Day 27: Favorite Death
Is favorite death really a thing? Do they mean the character I was happiest to see die or the death I felt had the most impact on the story? I guess either way, I'm going to go with the death of Tywin Lannister.
Lord Tywin Lannister was truly a magnificent bastard. The man ruled his family for a long time, pulling it out of the debt and dishonor his father had tossed it into. Tywin served as Hand of the King during the reign of Aerys Targaryen and managed to keep peace and prosperity going for about 20 years. Being peaceful for this long is almost unheard of in a place like this.
He was murdered while he sat on the privy.
Jaime had just rescued Tyrion and confessed to him that everything that happened in Tyrion's first marriage was a lie orchestrated by his father. Tywin hated the marriage because the girl was commonborn. Tyrion went to his father, who was trying to empty his bowels, and confronted him with a crossbow. Granted, it probably wasn't the best time to discuss such matters, but Tyrion was upset and in a hurry. They verbally sparred and Tyrion shot him.
While this is a very ignoble end for Lord Lannister, the consequences of his death are really the crux of the Lannister family past this point. Tyrion falls apart and goes on a drinking/self-loathing binge. He bounces around, consumed with guilt and anger and hatred and does his best to try and destroy himself. He becomes a much darker version of who he was, even though it begins to let up as the book is coming to a close.

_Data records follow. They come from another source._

Computed values

Compound & Space group & System & Theory & Result & lab value \\
\hline
MgSn3Zn2O6 & P3m1 & - & vdW-DF-cx & computed band gap 0.36 eV & - \\
GeSb₂Se₄ & I4̄m2 & - & PET-OMat-S (machine-learned potential) & volume 26.8 Å³/atom & - \\
Y10Ge3Si3 & P-62m & -2.25% uniaxial strain along [0001], other dimensions held & PET-OMAD-S (machine-learned potential) & E(ε) − E(0) 4.202 meV/atom; stress along the uniaxial loading direction (positive for tension) -2.516 GPa & - \\
MoSSe & P-6m2 & +2.25% shear strain between [11-20] and [1-100] & HSE06@PBE & computed band gap 1.21 eV & MoSSe (P3m1): optical gap 1.78 eV (film, 1 layer, 0 K, photoluminescence of the neutral exciton) \\
NbC & P63/mmc & - & PBEsol & E_form -0.57 eV/atom & NbC (cubic, Fm-3m): formation enthalpy -138.1 kJ/mol (298 K) \\
Ir2Ni2SiGe3 & Pm & at 16 GPa & WC & computed band gap 0.00 eV & - \\
NbSe₂Br₂ & C2/m & under biaxial strain of +3.6% in the (001) plane & r²SCAN+D3(BJ)-ATM & electron effective mass m* 0.60 m0 & - \\
La₅YO₉ & P3m1 & under biaxial strain of +1.2% in the (0001) plane & PBE & a-axis lattice constant 3.945 angstrom; c-axis length 18.13 angstrom; density ρ 6.301 g/cm^3; ⟨dNN⟩ 2.415 angstrom; shortest La–X distance (X in the first shell) 2.361 angstrom; longest La–neighbour distance in the first coordination sphere 2.708 angstrom & - \\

Crystal & Space group & System & Theory & Calculated electronic band gap [eV] \\
\hline
BaNi$_2$Al & P2/m & - & r²SCAN & 0.00 \\
LiCuMnSe$_2$ & P3m1 & - & HSE06 & 2.21 \\
Cs$_2$AuI & Fm$\bar{3}$m & start: r²SCAN & GW (G₀W₀@r2SCAN) & 4.92 \\
Pb3(AsO4)2 & C2/c & - & r2SCANh & 4.65 \\
LiBe$_3$BO$_5$ & P2$_1$ & - & HSE06 & 9.63 \\
RuNb$_2$O$_7$ & C2/c & - & r2SCAN+rVV10 & 0.39 \\
LiMg$_3$BiTe$_2$ & Pmn2$_1$ & - & HSE06 & 1.57 \\
GdGaO$_2$ & Pmc2$_1$ & - & r²SCAN & 0.00 \\
GaRuNbO$_6$ & P4$_2$nm & - & r²SCAN & 0.71 \\
Mn6As2Te3 & Cmme & - & HSE06 & 1.66 \\
Li$_3$Mg(CO$_3$)(PO$_4$) & P$\bar{1}$ & - & HSE06 & 7.35 \\
Mg$_3$SbP & C2/m & - & HSE06+D3 & 1.50 \\
Ba$_4$BiFe$_5$O$_{13}$ & P6$_3$mc & - & r²SCAN & 1.26 \\
Sc(AsF$_6$)F$_2$ & P2$_1$/c & - & r2SCAN+rVV10 & 5.90 \\
ZnScO$_2$ & P$\bar{4}$m2 & - & r²SCAN & 0.00 \\
Mn$_2$Fe$_2$Co & R3m & - & r²SCAN & 0.00 \\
First-principles data

FeCoZn [I4mm], (100) surface, 11.4 Å film; HSE (remark: doubtful: it includes the strain energy of another functional's geometry); surface energy 1.78 J/m²
Ni2W, (110)-cut slab, approx. thickness: 11 Å, orientation: {111} (parent cubic basis); GGA-PBEsol; density of states within about 0.2 eV of the Fermi level 0.727 states/eV per atom
In2GaAl3Sb6 [P-4m2], neutral Sb vacancy (site 3 of 3), 24-atom cell; r²SCAN; mean outward shift of the defect site's first shell of neighbours -0.206 Å; largest shift of a host atom 1.338 Å
orthorhombic GaPd2Y [Pnma, #62]; optPBE-vdW (remark: doubtful: it includes the strain energy of another functional's geometry); formation energy -0.88 eV per atom
Mo3Se10W2, tellurium substituting for selenium (Te(Se)) (site 2 of 5) in a sheet, substitution level 1/20; TASK (remark: doubtful); electron affinity 3.48 eV
monoclinic As3BrHg2 (010) surface [C2/c, #15], 9.3-Å-thick slab; DFT-LDA (remark: doubtful: it includes the strain energy of another functional's geometry); surface energy 0.84 J/m²
hexagonal BiC2Sc4Zn (11-20) surface [P-6m2, #187], 6.7-Å-thick slab; r²SCAN; mean distance to the nearest neighbour 2.289 Å; distance between the film's outermost nuclei 6.088 Å; shortest distance between two atoms 2.103 Å
VPd3 [Pm-3m], Sn substituting for Pd, 1 in 24; r²SCAN (remark: not the ground state; doubtful); density of states within about 0.4 eV of the Fermi level 0.715 states/eV per atom; spin polarisation near the Fermi level 65.80 %; net spin moment of the cell 14.52 μB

First-principles data

crystal; space group; theory; remark; calculated band gap [eV]; experiment
strontium pyroantimonate weberite; -; r2SCAN+U; -; 2.3; band gap = 4.0 eV (weberite)
wolframite-type indium tantalate; -; DD-r2SCANH with spin-orbit coupling; -; 6.2; -
Sr3(AsO4)2; R-3m; TASK; -; 6.3; -
Mg3Ga2Se6; C2, #5; hybrid DFT (HSE06); -; 2.5; -
Al2BP3O12; P6_3/m, #176; r2SCANh; -; 7.8; -
Mg2GeSiAs4; I-4, #82; DD-r2SCANH with spin-orbit coupling; -; 1.9; -
In2S3 (indium sulfide); Imm2, #44; hybrid DFT (HSE06); -; 1.9; In2S3 (I41/amd): band gap = 2.12 eV (powder, optical characterisation)
TbAgO2; R-3m, #166; hybrid DFT (HSE06); 4f levels left out; 3.8; -
PtIn6Ge2O9; Fm-3m, #225; hybrid DFT (HSE06); -; 2.6; -
ZrSnO4; P2/c, #13; hybrid DFT (HSE06); -; 5.3; -
chalcopyrite silver indium sulfide; I-42d, #122; DD-r2SCANH with spin-orbit coupling; -; 1.7; band gap = 1.87 eV (300 K)
SrCoRuO5; C2/c; r2SCAN+U; -; 0.3; -
K2LiVO4; C2/m; DD-r2SCANH; -; 7.8; -
La2HfPd9; P4/mmm, #123; DFT (r2SCAN); -; 0.0; -
SnO2; P3121; hybrid DFT (HSE06); -; 3.8; SnO2 (tetragonal): band gap = 3.6 eV (bulk value)
Cu2ZnSiTe2S2; P1, #1; hybrid DFT (HSE06); -; 2.1; -
Ba2SeO5; I4mm, #107; HSE06+D3; -; 4.0; -
Na2Ga2GeS6; Fdd2, #43; hybrid DFT (HSE06); -; 3.9; band gap = 3.29 eV (orthorhombic)
Rb2HgSnTe4; I-42m, #121; r2SCAN+rVV10; -; 0.8; -
Ni6ZnSn; Fm-3m; DFT (r2SCAN); -; 0.0; -
InGeSe3; P-31m, #162; hybrid DFT (HSE06); -; 1.4; -
AgCd2InSe4; I-42m; hybrid DFT (HSE06); -; 1.2; -
Zn2Sn2SbAs3; C2, #5; r2SCAN+rVV10; -; 0.1; -
Cs3KS4; Pmm2, #25; hybrid DFT (HSE06); -; 2.7; -
Pd5GaP; P4/mmm, #123; DFT (r2SCAN); -; 0.0; -
Sc5AsSe5; C2/m, #12; r2SCAN+rVV10; -; 0.0; -
wurtzite-derived beryllium silicon nitride; -; hybrid DFT (HSE06); -; 6.5; -
Ba3ZnTiWO9; P6_3mc, #186; r2SCANh; -; 4.2; -
chalcopyrite zinc germanium arsenide; -; G0W0 with spin-orbit coupling; -; 1.1; band gap = 1.15 eV (chalcopyrite, 300 K)
Ag2GaAlSe4; I-4, #82; DD-RSH-CAM with spin-orbit coupling; -; 2.3; -
Ca2Ti3O8; C2/m, #12; an optimally tuned hybrid; -; 5.0; -
Na2ZrSe3; C2/m; DD-RSH-CAM with spin-orbit coupling; -; 2.4; -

Computed values

According to DFT (PBEsol), Cs2YbBrCl3 [Cmmm] has a K_0 of 21 GPa. According to vdW-DF3-opt2, NbSe2 [Pa-3] has a K_0 of 104 GPa. When NbSe2 (P63/mmc) is measured, the bulk modulus is 41 GPa. At the SevenNet-l3i5 (machine-learned potential) level, Cd2Zn2S3Te [R3m] shows a K_0 of 52 GPa. According to MACE-MPA-0 (machine-learned potential), Sc2Ir3In2 [R3m] has a K_0 of 126 GPa. According to SevenNet-l3i5 (machine-learned potential), RuZn [Pm-3m] has a K_0 of 168 GPa. At the PET-OMat-S (machine-learned potential) level, Ti3Sn [Pm-3m] (on the lattice of Sc3Sn) shows a K_0 of 24 GPa. According to PET-OMat-S (machine-learned potential), Co3Ti2Si [P-3m1] has a K_0 of 181 GPa. According to DFT (PBEsol), Rb4ZrTiP4 [I222] has a K_0 of 24 GPa. At the PET-MAD-S 1.6 (machine-learned potential) level, Tl3BiTe4 [I4/mmm] shows a K_0 of 36 GPa. According to MACE-MPA-0 (machine-learned potential), Hf2Zr2TiS10 [R3m] has a K_0 of 90 GPa. At the PET-OMat-S (machine-learned potential) level, Ti3Co2RuSi3 [Cm] shows a K_0 of 143 GPa. At the DFT (PBEsol) level, TaFe2Al [P4/mmm] shows a K_0 of 223 GPa. At the MACE-MPA-0 (machine-learned potential) level, NbIr2Rh [Cmcm] shows a K_0 of 328 GPa. At the PET-MAD-S 1.6 (machine-learned potential) level, Ti3W2Rh [I4/mmm] (I4/mmm order with 67% unlike pairs) shows a K_0 of 180 GPa. At the HSE06 hybrid DFT level, IrNi [I4_1/amd] shows a K_0 of 311 GPa. According to DFT (PBEsol), InN [P4_2/mnm] has a K_0 of 125 GPa. As measured, InN (wurtzite, P63mc) has a bulk modulus of 139 GPa (X-ray). At the Stillinger-Weber (force field) level, HgZn7S7Se [P3m1] shows a K_0 of 76 GPa. At the MACE-MPA-0 (machine-learned potential) level, Sc3CrHf3N8 [R-3m] shows a K_0 of 204 GPa. According to PET-OMat-S (machine-learned potential), In3Ga4PAs6 [R3m] has a K_0 of 54 GPa. According to DFT (PBEsol), Nb2CoNi2Si4 [P3m1] has a K_0 of 178 GPa. At the vdW-DF2 level, HgBi2 [P-3m1] shows a K_0 of 21 GPa. According to r2SCAN meta-GGA, MgGe2 [R-3m] has a K_0 of 60 GPa. According to MACE-MPA-0 (machine-learned potential), CaPdSi [P2_1/c] has a K_0 of 60 GPa. According to PET-MAD-S 1.6 (machine-learned potential), WO2 [Fm-3m] has a K_0 of 288 GPa. According to PET-MAD-S 1.6 (machine-learned potential), LuAgO2 [P6_3/mmc] has a K_0 of 112 GPa. At the PET-OMAD-S (machine-learned potential) level, Tl2YBiS4 [Imma] shows a K_0 of 55 GPa. According to MACE-MPA-0 (machine-learned potential), YRu12B6 [R-3m] has a K_0 of 243 GPa. At the EAM (force field) level, CoPt [P4/nmm] shows a K_0 of 218 GPa. At the MACE-MPA-0 (machine-learned potential) level, Pr2HfN2S2 [I4/mmm] shows a K_0 of 106 GPa. At the DFT (PBEsol) level, Pd5Ni2Sb [I4/mmm] shows a K_0 of 191 GPa. According to r2SCAN meta-GGA, Sc3Sb2Se [Immm] has a K_0 of 74 GPa. According to MACE-MPA-0 (machine-learned potential), FePd2Al3 [P4/mmm] has a K_0 of 168 GPa.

Cersei, having recently also lost her oldest son, goes pretty crazy. In most people, this would be amusing and harmless. Cersei is Queen Regent. Her insanity is still amusing, but she causes a lot of problems for everyone. She has several people assassinated, burns down the Tower of the Hand, allows the church to regain military power, stays drunk all the time, murders people, and destroys the main alliance she has with basically everyone.
Jaime blames himself for his father's death. He is the one who freed Tyrion and gave him the reason to kill his father. As far as he is concerned, it was like putting the crossbow bolt into the man himself. He leaves King's Landing on a mission to try and make peace in the areas where war still rages. He questions everything about his life and goes forward with and alternately backslides in the process of redemption that began when he traveled with Brienne.
Varys famously says at one point that power resides where men believe it to reside. It's very clear that the Lannister siblings believed that power truly resided with their father. When he dies, Cersei feels she has no one to protect her and overcompensates by making decisions based on paranoia. When Tywin dies, Jaime has no one to he can finally prove himself to, so he loses direction and focus on what he is doing and who he is supposed to be.
Tyrion killed his father, this big, looming obstacle in his life. He is no longer under his father's thumb, he he also no longer has limits. With no limits, he has no idea how to function, how to control himself. I suppose Tywin's is my favorite death because it becomes such a wonderful device to study three of our main characters.